Huntington Beach, CA - March 08: Tar balls and debris are visible on the high tide line as beach-goers visit Huntington Dog Beach on a warm day in Huntington Beach Friday, March 8, 2024. Roughly 2.5-mile-long oil slick was spotted today off the coast of Huntington Beach, but its source remained unclear. According to the Coast Guard, the slick is about 1.5 miles off the coast. ``Aerial surveys are planned to assess the size and potential impacts,'' Coast Guard officials said on social media. Photo taken in Huntington Beach Friday, March 8, 2024. (Allen J. Schaben / Los Angeles Times)
Coast Guard officials on Saturday continued to investigate the cause of an oil sheen off the coast of Huntington Beach in Orange County. (Allen J. Schaben/Los Angeles Times)

The U.S. Coast Guard is still investigating what caused the oil sheen off Huntington Beach in Orange County this week, as clean-up crews on Saturday morning fanned out across the coast.

The sheen — it’s still unclear, officials say, if it was caused by a leak or a spill — was first reported Thursday evening not far from the site of a massive spill in 2021. By Friday night, officials had skimmed most of the oil, or about 85 gallons, from the ocean.

Coast Guard spokesperson Richard Uranga said that a flyover of the area early Saturday morning “showed a lighter sheen on the water.”

Uranga described the cleaning efforts along the coast Saturday morning as “very light,” but urged people walking along the shore with children or pets to keep an eye out for tar balls.

The city of Huntington Beach said beaches remain open, but cautioned against picking up tar patties to dispose of them.

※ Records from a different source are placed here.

Relaxed structures: P4/mmm CoPt(001) on P4/nmm BaHfN2(001)

5 cells of CoPt(001) on 2 of BaHfN2(001), with [2-10] along [110]; the film is strained by −2.4% and −2.4% in the plane and +2.6% along its normal. The learned potential PET-MAD placed the film on the substrate, for up to three pairs of terminations. DFT then relaxed up to 6 Å on each side of the interface, with the rest of the substrate held and the rest of the film rigid, and the same atoms of each slab alone.

The strained slab of P4/mmm CoPt(001) alone (20 Co and 20 Pt atoms), relaxed in r2SCAN+rVV10:
40
Lattice="4.1228 4.1228 0 -4.1228 4.1228 0 0 0 26.88" pbc="T T F"
Pt 1.28 1.581 6.836
Pt -1.193 2.405 6.835
Pt 2.105 4.055 6.835
Pt -0.369 4.879 6.835
Pt 0.456 7.352 6.835
Co -0.37 0.755 8.661
Co 0.457 3.23 8.661
Co -2.018 4.055 8.661
Co 1.279 5.704 8.661
Co -1.193 6.528 8.662
Pt 1.28 1.581 10.596
Pt -1.193 2.405 10.596
Pt 2.105 4.055 10.597
Pt -0.369 4.879 10.597
Pt 0.456 7.352 10.597
Co -0.369 0.756 12.488
Co 0.456 3.23 12.488
Co -2.018 4.054 12.488
Co 1.28 5.703 12.488
Co -1.194 6.528 12.488
Pt 1.28 1.581 14.392
Pt -1.194 2.405 14.392
Pt 2.105 4.054 14.392
Pt -0.369 4.879 14.392
Pt 0.456 7.352 14.392
Co -0.369 0.756 16.297
Co 0.456 3.23 16.297
Co -2.018 4.054 16.297
Co 1.28 5.703 16.297
Co -1.194 6.528 16.297
Pt 1.28 1.581 18.202
Pt -1.194 2.405 18.202
Pt 2.105 4.054 18.202
Pt -0.369 4.879 18.202
Pt 0.456 7.352 18.202
Co -0.369 0.756 20.107
Co 0.456 3.23 20.107
Co -2.018 4.054 20.107
Co 1.28 5.703 20.107
Co -1.194 6.528 20.107

The interface (12 Ba, 20 Co, 12 Hf, 24 N and 20 Pt atoms), relaxed in r2SCAN+rVV10:
88
Lattice="4.1228 4.1228 0 -4.1228 4.1228 0 0 0 51.84" pbc="T T F"
Ba 0.004 2.057 6.544
Ba 0.004 6.18 6.544
N -2.068 4.116 6.893
N 2.055 4.116 6.893
Hf -2.062 4.12 8.856
Hf 2.061 4.12 8.856
N 0 4.122 9.577
N -2.06 6.182 9.579
N 2.062 6.182 9.579
N 0 8.244 9.577
Hf 0.001 2.061 10.289
Hf 0.001 6.183 10.289
N 0 2.061 12.267
N 0 6.184 12.267
Ba -2.061 4.123 12.485
Ba 2.061 4.123 12.485
Ba 0 2.061 15.016
Ba 0 6.184 15.016
N -2.061 4.123 15.234
N 2.061 4.123 15.234
Hf -2.061 4.123 17.214
Hf 2.061 4.123 17.214
N 0 0 17.928
N -2.061 2.061 17.928
N 2.061 2.061 17.928
N 0 4.123 17.928
Hf 0 2.061 18.643
Hf 0 6.184 18.643
N 0 2.061 20.623
N 0 6.184 20.623
Ba -2.061 4.123 20.84
Ba 2.061 4.123 20.84
Ba 0 2.061 23.372
Ba 0 6.184 23.372
N -2.061 4.123 23.59
N 2.061 4.123 23.59
Hf -2.09 4.13 25.569
Hf 2.032 4.134 25.569
N -0.035 0.037 26.288
N 1.994 2.072 26.271
N -0.035 4.109 26.295
N 2.048 6.195 26.31
Hf -0.059 6.201 26.976
Hf -0.045 2.076 27.053
N -0.134 6.229 28.89
N -0.069 2.076 29.108
Ba -2.158 4.136 29.181
Ba 1.989 4.158 29.174
Co -0.191 2.134 31.026
Co 3.607 3.609 31.945
Co -2.286 2.753 31.983
Co 1.114 4.471 32.004
Co -1.276 5.285 31.951
Pt -3.018 4.455 33.736
Pt 1.917 2.784 33.77
Pt -0.547 3.592 33.751
Pt 2.773 5.265 33.767
Pt 0.274 6.09 33.898
Co 0.27 1.976 35.674
Co -2.188 2.812 35.692
Co 3.547 3.643 35.683
Co 1.102 4.426 35.693
Co -1.411 5.243 35.691
Pt 1.913 2.795 37.588
Pt -0.561 3.619 37.588
Pt -3.035 4.444 37.588
Pt 2.737 5.269 37.588
Pt 0.264 6.093 37.588
Co 0.263 1.97 39.493
Co -2.21 2.795 39.493
Co 3.562 3.619 39.493
Co 1.088 4.444 39.493
Co -1.386 5.269 39.493
Pt 1.913 2.795 41.398
Pt -0.561 3.619 41.398
Pt -3.035 4.444 41.398
Pt 2.737 5.269 41.398
Pt 0.264 6.093 41.398
Co 0.263 1.97 43.303
Co -2.21 2.795 43.303
Co 3.562 3.619 43.303
Co 1.088 4.444 43.303
Co -1.386 5.269 43.303
Pt 1.913 2.795 45.208
Pt -0.561 3.619 45.208
Pt -3.035 4.444 45.208
Pt 2.737 5.269 45.208
Pt 0.264 6.093 45.208

The strained slab of P4/mmm CoPt(001) alone (20 Co and 20 Pt atoms), relaxed in r2SCAN+rVV10:
40
Lattice="4.1228 4.1228 0 -4.1228 4.1228 0 0 0 26.88" pbc="T T F"
Co 0.168 2.019 6.812
Co -2.3 2.81 6.803
Co 3.494 3.637 6.809
Co 1.023 4.481 6.811
Co -1.48 5.275 6.81
Pt 1.831 2.82 8.686
Pt -0.643 3.647 8.682
Pt -3.118 4.47 8.684
Pt 2.657 5.294 8.68
Pt 0.181 6.118 8.681
Co 0.179 2.001 10.584
Co -2.294 2.819 10.589
Co 3.483 3.642 10.585
Co 1.011 4.473 10.585
Co -1.471 5.29 10.585
Pt 1.831 2.82 12.488
Pt -0.643 3.645 12.488
Pt -3.117 4.469 12.488
Pt 2.655 5.294 12.488
Pt 0.182 6.119 12.488
Co 0.182 1.996 14.392
Co -2.292 2.82 14.392
Co 3.48 3.645 14.392
Co 1.006 4.469 14.392
Co -1.467 5.294 14.392
Pt 1.831 2.82 16.297
Pt -0.643 3.645 16.297
Pt -3.117 4.469 16.297
Pt 2.655 5.294 16.297
Pt 0.182 6.119 16.297
Co 0.182 1.996 18.202
Co -2.292 2.82 18.202
Co 3.48 3.645 18.202
Co 1.006 4.469 18.202
Co -1.467 5.294 18.202
Pt 1.831 2.82 20.107
Pt -0.643 3.645 20.107
Pt -3.117 4.469 20.107
Pt 2.655 5.294 20.107
Pt 0.182 6.119 20.107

If you see tar, the city said, notify a lifeguard.

Uranga said that investigators are still looking into what caused the sheen.

Read more: Before O.C. oil spill, platform owner faced bankruptcy, history of regulatory problems

In a statement Friday, Amplify Energy Corp., which owns the pipeline that spewed at least 25,000 gallons of crude oil into the ocean and along the coast in 2021, said they had “no indication that this sheen is related to our operations.”

“We will continue to cooperate with the U.S. Coast Guard and other relevant authorities,” the company added.

Officials from the California Department of Fish and Wildlife’s office of oil spill prevention and response said Friday that, so far, one oiled bird, a grebe, had been recovered.

The Coast Guard plans to conduct another fly-over inspection Saturday afternoon.